Return all lines from the listing below in which the string "What" occurs.
_____
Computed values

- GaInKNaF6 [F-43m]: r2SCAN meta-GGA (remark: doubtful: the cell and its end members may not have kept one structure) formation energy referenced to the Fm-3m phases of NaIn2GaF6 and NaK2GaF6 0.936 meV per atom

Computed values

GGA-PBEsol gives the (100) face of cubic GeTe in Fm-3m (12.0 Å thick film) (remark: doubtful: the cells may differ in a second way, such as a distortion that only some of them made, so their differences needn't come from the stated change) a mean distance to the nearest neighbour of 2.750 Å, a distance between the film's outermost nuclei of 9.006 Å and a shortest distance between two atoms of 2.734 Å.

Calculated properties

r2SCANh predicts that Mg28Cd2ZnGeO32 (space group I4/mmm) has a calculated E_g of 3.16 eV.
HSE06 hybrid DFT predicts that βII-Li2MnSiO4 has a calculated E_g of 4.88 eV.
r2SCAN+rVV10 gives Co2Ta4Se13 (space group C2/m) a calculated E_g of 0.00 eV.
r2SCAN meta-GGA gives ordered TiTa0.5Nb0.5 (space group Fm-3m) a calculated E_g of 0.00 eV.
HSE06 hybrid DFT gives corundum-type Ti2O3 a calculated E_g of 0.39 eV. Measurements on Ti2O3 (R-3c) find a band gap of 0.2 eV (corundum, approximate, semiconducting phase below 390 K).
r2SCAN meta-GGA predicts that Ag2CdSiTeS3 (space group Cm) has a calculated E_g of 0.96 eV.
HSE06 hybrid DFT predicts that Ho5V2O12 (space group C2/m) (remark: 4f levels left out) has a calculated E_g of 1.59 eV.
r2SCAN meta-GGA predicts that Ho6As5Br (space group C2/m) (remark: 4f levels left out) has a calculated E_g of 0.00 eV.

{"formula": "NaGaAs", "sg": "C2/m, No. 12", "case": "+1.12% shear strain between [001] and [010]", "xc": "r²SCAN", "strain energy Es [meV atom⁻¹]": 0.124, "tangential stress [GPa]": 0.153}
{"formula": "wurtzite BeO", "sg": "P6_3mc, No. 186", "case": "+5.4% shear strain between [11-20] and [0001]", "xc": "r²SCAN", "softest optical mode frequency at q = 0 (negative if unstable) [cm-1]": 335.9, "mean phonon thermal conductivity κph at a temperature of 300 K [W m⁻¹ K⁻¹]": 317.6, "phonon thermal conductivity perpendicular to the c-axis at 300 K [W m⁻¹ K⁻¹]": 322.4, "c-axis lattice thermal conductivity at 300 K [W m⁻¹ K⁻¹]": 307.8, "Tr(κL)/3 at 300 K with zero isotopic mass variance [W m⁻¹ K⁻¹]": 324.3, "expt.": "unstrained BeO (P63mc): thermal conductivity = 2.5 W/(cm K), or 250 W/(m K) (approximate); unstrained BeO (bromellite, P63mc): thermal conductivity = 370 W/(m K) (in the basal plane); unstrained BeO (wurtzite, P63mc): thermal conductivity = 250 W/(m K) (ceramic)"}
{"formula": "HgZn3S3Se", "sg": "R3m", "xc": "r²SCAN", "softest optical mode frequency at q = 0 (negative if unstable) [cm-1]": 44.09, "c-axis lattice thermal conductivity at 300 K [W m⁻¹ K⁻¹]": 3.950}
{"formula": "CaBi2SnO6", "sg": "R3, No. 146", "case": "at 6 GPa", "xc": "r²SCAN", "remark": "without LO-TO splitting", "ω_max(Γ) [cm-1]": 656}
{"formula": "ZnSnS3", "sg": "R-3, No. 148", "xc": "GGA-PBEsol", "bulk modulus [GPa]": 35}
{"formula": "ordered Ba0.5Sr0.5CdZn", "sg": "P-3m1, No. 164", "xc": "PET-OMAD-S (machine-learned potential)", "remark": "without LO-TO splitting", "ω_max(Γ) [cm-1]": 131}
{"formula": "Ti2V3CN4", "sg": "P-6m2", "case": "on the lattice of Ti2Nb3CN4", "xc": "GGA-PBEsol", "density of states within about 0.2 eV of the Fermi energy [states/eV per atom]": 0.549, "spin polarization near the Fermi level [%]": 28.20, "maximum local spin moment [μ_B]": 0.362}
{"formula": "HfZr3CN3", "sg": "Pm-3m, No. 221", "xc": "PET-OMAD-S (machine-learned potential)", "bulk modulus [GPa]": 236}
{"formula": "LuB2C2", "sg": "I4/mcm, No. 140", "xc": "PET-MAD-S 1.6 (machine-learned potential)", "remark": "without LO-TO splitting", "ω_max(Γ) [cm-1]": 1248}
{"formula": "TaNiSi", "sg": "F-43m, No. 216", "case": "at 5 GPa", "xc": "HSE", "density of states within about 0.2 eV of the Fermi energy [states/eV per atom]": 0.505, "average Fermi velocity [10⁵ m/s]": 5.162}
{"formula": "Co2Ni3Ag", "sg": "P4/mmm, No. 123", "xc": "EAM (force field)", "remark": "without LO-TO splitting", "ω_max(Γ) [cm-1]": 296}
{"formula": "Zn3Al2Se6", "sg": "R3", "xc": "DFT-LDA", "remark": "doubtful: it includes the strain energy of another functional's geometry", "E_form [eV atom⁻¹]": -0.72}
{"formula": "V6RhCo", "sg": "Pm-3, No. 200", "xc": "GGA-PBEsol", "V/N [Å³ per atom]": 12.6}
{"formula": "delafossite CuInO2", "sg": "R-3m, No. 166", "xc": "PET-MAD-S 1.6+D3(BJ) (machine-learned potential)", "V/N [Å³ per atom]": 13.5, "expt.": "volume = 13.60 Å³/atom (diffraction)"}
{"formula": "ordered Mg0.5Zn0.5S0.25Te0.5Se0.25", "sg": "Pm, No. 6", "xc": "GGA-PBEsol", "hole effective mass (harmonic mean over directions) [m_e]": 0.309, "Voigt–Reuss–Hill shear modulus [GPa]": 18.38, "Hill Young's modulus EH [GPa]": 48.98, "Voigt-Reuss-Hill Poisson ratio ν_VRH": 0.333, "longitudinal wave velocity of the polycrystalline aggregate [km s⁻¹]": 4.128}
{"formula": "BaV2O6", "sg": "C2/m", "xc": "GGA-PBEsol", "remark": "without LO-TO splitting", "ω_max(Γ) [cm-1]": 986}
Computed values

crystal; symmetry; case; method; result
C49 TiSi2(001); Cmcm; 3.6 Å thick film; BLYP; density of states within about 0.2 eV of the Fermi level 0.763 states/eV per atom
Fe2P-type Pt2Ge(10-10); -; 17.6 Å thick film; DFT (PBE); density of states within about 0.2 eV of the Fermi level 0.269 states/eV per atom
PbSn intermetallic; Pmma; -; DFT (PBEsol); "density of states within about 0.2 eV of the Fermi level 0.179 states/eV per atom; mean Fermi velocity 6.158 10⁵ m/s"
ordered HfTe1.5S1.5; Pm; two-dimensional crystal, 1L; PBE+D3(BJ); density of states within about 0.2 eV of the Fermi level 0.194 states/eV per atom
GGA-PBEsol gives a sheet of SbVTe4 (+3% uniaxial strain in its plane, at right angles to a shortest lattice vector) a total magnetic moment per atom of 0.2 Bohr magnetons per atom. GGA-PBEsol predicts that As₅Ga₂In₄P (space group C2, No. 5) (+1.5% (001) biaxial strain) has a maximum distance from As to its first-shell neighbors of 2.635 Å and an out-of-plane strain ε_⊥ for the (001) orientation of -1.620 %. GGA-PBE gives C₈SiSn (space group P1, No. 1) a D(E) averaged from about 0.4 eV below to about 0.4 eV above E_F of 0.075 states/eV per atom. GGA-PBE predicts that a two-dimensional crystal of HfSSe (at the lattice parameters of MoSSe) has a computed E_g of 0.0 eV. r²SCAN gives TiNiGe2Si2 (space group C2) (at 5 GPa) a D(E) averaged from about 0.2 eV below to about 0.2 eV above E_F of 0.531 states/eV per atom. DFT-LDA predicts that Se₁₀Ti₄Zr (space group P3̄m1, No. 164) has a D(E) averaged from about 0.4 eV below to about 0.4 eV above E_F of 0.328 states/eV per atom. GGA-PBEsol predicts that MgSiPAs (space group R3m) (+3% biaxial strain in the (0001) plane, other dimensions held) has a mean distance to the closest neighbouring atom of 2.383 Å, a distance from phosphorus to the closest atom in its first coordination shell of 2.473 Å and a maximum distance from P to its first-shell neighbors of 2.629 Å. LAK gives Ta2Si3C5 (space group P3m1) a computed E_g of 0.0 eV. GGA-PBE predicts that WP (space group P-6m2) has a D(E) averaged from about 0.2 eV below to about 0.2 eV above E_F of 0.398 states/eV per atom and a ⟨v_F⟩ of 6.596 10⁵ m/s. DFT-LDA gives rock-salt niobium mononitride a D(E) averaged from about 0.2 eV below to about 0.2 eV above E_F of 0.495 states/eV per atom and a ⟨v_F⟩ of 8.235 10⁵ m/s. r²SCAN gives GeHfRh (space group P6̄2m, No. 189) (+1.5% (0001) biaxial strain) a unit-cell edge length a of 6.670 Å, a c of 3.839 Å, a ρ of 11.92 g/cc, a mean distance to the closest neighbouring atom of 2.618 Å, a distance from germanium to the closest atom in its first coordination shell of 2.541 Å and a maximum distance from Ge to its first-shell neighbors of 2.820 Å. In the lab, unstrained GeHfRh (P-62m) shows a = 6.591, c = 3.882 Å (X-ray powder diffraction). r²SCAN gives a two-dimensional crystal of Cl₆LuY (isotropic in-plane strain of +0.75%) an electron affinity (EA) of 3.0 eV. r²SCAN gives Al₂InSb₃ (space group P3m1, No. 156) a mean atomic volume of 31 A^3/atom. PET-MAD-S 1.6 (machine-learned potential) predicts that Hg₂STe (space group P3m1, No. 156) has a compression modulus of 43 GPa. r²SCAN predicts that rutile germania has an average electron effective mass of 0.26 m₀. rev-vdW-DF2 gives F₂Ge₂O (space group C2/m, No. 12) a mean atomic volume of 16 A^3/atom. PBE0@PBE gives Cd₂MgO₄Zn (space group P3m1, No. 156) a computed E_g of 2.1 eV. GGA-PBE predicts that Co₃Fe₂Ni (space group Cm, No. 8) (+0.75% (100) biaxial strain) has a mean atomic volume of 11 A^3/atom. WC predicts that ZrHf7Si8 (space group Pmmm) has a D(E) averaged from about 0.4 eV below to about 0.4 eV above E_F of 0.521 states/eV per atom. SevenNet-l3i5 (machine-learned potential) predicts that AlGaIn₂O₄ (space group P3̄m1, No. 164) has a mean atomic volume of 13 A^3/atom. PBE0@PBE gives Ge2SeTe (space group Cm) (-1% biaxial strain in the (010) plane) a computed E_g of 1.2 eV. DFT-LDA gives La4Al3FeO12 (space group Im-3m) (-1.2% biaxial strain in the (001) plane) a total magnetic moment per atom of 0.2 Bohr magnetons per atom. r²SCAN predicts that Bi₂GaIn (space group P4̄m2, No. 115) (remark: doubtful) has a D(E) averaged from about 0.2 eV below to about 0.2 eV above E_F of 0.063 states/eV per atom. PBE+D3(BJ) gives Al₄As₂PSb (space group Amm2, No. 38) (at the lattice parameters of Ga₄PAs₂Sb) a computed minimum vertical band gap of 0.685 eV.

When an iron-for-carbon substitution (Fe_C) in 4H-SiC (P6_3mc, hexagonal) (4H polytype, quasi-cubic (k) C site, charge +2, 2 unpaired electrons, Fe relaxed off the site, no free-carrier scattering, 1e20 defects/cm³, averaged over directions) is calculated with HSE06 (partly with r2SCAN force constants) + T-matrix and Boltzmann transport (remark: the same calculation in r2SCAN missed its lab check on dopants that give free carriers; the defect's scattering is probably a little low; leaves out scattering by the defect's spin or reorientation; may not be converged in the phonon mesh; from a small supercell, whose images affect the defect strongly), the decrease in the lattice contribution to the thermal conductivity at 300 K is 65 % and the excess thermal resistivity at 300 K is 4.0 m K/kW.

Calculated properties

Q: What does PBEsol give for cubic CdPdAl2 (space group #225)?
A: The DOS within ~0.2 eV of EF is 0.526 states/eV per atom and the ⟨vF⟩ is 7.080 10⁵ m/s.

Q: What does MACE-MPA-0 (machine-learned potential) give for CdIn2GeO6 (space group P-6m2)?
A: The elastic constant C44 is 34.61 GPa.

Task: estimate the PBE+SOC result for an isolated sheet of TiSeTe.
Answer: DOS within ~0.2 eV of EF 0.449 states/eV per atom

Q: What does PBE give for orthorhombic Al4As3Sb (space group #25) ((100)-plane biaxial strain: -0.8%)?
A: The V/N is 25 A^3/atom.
_____
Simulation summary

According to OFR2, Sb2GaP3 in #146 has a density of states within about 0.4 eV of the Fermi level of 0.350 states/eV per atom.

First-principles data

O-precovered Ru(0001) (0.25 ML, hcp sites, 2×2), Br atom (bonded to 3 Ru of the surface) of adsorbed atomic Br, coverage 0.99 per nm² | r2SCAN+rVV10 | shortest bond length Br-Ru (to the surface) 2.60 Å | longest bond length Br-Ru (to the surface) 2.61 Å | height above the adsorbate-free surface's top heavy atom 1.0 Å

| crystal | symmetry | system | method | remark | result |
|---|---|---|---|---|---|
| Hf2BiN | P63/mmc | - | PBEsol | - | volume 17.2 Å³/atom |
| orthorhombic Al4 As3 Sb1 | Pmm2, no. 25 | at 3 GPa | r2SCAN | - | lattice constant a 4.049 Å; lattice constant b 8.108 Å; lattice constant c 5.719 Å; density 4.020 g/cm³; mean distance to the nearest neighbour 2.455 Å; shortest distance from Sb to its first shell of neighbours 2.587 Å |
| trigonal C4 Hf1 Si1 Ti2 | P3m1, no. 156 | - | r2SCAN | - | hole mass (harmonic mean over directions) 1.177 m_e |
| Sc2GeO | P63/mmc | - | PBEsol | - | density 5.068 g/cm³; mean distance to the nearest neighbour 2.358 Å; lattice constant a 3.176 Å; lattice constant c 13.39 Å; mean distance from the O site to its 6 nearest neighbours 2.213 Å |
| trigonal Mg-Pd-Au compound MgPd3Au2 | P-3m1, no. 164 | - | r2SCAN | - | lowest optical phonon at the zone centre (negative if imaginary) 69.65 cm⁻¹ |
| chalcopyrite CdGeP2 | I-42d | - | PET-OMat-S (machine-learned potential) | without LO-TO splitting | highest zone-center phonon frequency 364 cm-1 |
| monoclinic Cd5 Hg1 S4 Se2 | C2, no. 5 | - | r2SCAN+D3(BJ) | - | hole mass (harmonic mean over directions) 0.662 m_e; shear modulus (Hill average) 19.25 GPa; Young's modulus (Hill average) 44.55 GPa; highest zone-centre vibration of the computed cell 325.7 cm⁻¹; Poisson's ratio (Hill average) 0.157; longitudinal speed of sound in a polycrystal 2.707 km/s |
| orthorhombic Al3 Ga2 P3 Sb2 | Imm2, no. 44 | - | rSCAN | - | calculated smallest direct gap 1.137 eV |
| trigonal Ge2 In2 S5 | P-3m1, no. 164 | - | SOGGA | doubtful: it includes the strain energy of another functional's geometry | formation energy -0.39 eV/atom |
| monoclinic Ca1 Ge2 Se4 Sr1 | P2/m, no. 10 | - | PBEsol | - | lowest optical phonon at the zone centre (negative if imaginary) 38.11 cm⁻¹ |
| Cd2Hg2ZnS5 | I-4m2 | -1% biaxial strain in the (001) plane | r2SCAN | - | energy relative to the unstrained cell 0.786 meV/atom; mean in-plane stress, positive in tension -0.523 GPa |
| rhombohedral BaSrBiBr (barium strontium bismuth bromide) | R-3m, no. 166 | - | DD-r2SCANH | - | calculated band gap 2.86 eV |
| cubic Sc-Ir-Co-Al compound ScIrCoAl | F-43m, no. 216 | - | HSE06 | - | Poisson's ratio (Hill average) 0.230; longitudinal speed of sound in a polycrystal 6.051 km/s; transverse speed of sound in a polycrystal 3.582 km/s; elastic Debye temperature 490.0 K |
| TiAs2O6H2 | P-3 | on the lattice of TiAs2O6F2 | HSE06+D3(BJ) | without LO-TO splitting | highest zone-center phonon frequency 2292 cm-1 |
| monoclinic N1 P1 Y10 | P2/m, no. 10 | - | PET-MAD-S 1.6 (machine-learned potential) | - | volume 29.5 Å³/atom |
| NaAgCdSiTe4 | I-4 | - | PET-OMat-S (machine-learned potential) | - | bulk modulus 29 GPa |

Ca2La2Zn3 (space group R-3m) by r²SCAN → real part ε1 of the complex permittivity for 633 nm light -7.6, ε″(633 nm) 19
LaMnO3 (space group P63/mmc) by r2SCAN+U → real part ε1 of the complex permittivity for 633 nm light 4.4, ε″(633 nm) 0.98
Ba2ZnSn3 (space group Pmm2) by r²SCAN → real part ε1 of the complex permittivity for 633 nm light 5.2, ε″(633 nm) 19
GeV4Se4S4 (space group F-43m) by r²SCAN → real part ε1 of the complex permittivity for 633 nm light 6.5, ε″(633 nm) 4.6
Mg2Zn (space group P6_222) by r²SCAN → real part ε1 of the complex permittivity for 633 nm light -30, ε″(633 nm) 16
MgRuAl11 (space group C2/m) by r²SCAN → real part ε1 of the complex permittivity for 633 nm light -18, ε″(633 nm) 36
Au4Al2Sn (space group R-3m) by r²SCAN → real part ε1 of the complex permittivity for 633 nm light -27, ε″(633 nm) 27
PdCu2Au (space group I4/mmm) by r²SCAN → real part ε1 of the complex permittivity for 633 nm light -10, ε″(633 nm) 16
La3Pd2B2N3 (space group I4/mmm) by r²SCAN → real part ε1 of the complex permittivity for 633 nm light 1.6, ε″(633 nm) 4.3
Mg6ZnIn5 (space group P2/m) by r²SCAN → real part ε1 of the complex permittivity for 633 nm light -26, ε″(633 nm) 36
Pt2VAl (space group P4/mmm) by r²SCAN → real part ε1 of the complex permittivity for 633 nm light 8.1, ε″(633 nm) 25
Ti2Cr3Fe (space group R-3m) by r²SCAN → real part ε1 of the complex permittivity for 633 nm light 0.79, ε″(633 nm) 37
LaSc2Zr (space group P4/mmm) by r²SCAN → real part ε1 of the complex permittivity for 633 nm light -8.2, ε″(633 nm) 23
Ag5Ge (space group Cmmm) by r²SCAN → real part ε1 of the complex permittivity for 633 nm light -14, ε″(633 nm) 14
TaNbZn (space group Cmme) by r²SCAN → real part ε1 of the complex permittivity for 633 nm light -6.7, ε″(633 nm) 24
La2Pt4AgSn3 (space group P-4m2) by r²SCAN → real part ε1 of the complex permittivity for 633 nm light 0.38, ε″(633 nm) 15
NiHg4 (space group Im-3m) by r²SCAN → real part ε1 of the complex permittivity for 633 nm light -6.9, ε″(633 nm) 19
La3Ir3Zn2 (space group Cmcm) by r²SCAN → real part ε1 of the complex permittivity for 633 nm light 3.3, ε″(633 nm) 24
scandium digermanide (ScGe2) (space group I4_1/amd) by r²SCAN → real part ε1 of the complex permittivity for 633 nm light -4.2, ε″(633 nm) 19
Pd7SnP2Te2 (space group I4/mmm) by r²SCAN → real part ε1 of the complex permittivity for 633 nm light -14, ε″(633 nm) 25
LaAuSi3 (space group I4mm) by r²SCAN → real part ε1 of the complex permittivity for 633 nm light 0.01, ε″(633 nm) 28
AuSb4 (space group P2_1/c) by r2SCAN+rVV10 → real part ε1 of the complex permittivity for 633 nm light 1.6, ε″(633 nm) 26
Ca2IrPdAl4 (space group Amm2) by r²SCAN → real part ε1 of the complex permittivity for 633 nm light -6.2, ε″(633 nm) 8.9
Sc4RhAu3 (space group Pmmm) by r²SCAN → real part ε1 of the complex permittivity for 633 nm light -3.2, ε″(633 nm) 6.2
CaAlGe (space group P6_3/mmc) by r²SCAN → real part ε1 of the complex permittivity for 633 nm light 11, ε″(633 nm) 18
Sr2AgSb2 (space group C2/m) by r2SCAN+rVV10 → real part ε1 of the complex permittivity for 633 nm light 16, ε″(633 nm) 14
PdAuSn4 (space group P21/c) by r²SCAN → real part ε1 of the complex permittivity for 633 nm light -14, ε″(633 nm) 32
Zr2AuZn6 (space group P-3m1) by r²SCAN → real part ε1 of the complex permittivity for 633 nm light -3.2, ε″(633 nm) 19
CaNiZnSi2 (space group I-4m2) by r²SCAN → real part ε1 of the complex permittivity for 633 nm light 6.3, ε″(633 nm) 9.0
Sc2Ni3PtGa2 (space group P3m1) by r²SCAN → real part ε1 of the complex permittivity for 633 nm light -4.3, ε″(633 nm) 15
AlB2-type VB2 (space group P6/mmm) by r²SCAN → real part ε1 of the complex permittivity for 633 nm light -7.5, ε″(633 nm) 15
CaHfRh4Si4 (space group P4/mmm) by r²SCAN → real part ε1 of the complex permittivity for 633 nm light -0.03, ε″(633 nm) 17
_____
● **Solution to the exercise**:
Q: What does PBEsol give for cubic CdPdAl2 (space group #225)?
Q: What does MACE-MPA-0 (machine-learned potential) give for CdIn2GeO6 (space group P-6m2)?
Q: What does PBE give for orthorhombic Al4As3Sb (space group #25) ((100)-plane biaxial strain: -0.8%)?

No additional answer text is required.